19 May 2017 - Daniela Huppenkothen - Timing Black Holes: Time Series Analysis in High-Energy Astronomy
/Daniela Huppenkothen from NYU will be presenting this Friday, 5/19 in Z-679 at the computational statistics club. The title of her talk is "Timing Black Holes: Time Series Analysis in High-Energy Astronomy". This will be an interesting discussion on time series analysis in a data limiting regime!
"Timing Black Holes: Time Series Analysis in High-Energy Astronomy"

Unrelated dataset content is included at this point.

Calculated properties

formula, symmetry, case, theory, DOS within ~0.4 eV of E_F [states/eV per atom]
Sn6GeSi5, Pm, "Sb substituting for Sn (site 3 of 6), 1 in 12", LDA, 0.204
DFT results

According to GFN1-xTB (tight binding), Ge5Si3 in Cm (remark: without LO-TO splitting) has a top zone-centre optical mode of 327 cm⁻¹.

The sky in X-rays is incredibly dynamic. Black holes vary on time scales ranging from milli-seconds to decades, their brightness occasionally changing by several orders of magnitude within seconds or minutes. Studying this variability is one of the best ways to understand key physical processes that are unobservable on Earth: general relativity in strong gravity, extremely dense matter and the strongest magnetic fields known to us are just a few examples.
However, astronomical time series can be difficult to analyze in practice: many of the time series are inherently non-stationary, observing constraints lead to a very uneven sampling, and the underlying process is often partly stochastic in nature. Furthermore, classification problems are complicated by the fact that we are very limited by our relatively small, imbalanced data sets.
In this talk, I will give an overview of the state-of-the-art of time series analysis in high-energy astronomy. I will present key statistical methods and machine learning models we have been developing recently as well as point out opportunities and the many challenges of the spectral-timing revolution we are moving toward with data from current and future space missions.